Read the text below on computing the VIF for a logistic regression model, then answer these questions.
(a) Which two packages are said to have the same vif function?
(b) Which variable stands on the left of the "~" in the glm call?
(c) What value is given to "data" in that call?

> Selected excerpt:
+-------+
1

I'm currently working on a logistic regression model and I wanted to pinpoint the VIF for every predictor inside the model. I've found that packages 'car' and 'HH' have the same vif function, so I proceeded computing it using one of the two functions above.

The glm call follows:

logitA1 <- glm(formula = Successful ~ CodeSnippet + I(Weekday=='Weekend') + 
           I(GMTHour=='Afternoon') + I(GMTHour=='Evening') + 
           I(GMTHour=='Night') + I(BodyLength=='Medium') + 
           I(BodyLength =='Long') + I(TitleLength=='Medium') + 
           I(TitleLength=='Long')+ SentimentPositiveScore + 
           SentimentNegativeScore + NTag + AvgUpperCharsPPost + URL + 
           IsTheSameTopicBTitle + I(UserReputation=='Low') + 
           I(UserReputation=='Established') + I(UserReputation=='Trusted'), 
           data=dsA1, family=binomial())
+-------+
> Supplied entries:
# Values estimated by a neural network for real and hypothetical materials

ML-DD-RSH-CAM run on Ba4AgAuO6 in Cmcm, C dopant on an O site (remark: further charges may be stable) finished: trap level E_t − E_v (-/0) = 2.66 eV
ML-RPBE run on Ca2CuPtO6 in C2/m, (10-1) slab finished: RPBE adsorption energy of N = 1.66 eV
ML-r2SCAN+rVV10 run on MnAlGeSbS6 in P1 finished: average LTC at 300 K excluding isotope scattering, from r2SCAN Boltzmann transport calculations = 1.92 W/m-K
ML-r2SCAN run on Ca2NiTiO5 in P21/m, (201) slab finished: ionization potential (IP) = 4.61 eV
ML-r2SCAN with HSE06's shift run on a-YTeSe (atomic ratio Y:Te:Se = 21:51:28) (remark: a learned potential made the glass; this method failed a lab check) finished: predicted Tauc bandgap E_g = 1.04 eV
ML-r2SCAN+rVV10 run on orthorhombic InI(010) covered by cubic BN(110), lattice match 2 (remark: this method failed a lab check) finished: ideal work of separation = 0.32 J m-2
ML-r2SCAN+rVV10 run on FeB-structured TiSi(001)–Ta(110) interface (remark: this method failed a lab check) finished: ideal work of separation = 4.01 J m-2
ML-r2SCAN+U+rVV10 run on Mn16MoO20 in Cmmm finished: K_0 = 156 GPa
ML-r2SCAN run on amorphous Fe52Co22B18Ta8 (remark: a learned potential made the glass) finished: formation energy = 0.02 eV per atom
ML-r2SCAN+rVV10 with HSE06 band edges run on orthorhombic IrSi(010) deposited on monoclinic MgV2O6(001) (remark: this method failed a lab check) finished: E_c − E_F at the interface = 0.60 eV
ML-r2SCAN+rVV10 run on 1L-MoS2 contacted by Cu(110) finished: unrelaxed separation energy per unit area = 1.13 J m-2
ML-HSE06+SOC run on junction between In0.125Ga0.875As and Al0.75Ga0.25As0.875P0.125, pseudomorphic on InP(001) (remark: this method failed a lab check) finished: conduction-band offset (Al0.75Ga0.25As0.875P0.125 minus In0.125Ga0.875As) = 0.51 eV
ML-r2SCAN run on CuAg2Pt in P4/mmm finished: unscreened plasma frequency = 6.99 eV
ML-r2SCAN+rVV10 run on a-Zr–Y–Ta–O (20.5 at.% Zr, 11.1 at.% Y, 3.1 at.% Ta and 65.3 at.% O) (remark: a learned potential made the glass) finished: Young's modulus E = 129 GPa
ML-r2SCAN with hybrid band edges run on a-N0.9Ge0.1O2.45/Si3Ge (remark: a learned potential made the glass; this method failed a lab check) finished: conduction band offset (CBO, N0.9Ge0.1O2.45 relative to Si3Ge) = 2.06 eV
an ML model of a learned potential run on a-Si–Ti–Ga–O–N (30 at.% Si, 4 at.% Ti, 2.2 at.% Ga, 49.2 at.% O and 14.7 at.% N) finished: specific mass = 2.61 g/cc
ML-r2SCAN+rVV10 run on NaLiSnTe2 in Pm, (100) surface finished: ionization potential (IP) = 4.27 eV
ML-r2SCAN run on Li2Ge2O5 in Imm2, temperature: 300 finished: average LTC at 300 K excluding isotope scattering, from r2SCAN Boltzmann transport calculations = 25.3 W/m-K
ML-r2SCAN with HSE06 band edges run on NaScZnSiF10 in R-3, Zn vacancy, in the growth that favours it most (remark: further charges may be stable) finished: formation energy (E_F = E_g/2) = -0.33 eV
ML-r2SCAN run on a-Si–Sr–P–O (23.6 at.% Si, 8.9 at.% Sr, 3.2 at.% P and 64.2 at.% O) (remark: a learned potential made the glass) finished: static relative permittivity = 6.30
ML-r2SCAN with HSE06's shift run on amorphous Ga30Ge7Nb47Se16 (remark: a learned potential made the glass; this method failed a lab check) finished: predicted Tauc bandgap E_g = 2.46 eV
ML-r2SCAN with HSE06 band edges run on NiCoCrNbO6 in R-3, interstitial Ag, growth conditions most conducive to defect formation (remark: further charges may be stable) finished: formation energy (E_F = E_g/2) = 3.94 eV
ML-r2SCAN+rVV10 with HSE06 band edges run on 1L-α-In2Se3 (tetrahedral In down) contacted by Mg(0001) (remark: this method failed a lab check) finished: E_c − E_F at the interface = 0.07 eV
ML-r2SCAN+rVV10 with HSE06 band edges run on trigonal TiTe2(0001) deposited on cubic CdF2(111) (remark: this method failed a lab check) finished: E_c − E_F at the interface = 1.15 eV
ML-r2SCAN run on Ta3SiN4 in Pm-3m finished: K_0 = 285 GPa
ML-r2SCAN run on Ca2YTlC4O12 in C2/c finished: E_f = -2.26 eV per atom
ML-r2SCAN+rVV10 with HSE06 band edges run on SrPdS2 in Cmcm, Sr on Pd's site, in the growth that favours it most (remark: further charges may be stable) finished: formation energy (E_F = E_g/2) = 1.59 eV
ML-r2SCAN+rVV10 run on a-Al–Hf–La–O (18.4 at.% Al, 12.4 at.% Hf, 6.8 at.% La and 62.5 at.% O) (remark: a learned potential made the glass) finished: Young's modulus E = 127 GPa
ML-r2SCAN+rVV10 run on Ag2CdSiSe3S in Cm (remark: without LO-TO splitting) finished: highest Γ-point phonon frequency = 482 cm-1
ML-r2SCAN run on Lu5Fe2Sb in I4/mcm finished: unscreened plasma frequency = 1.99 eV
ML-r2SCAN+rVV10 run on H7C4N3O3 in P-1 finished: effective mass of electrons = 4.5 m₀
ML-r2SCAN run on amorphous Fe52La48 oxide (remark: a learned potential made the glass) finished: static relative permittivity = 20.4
+-------+
> Answer:
(a) "car" and "HH"
(b) Successful
(c) dsA1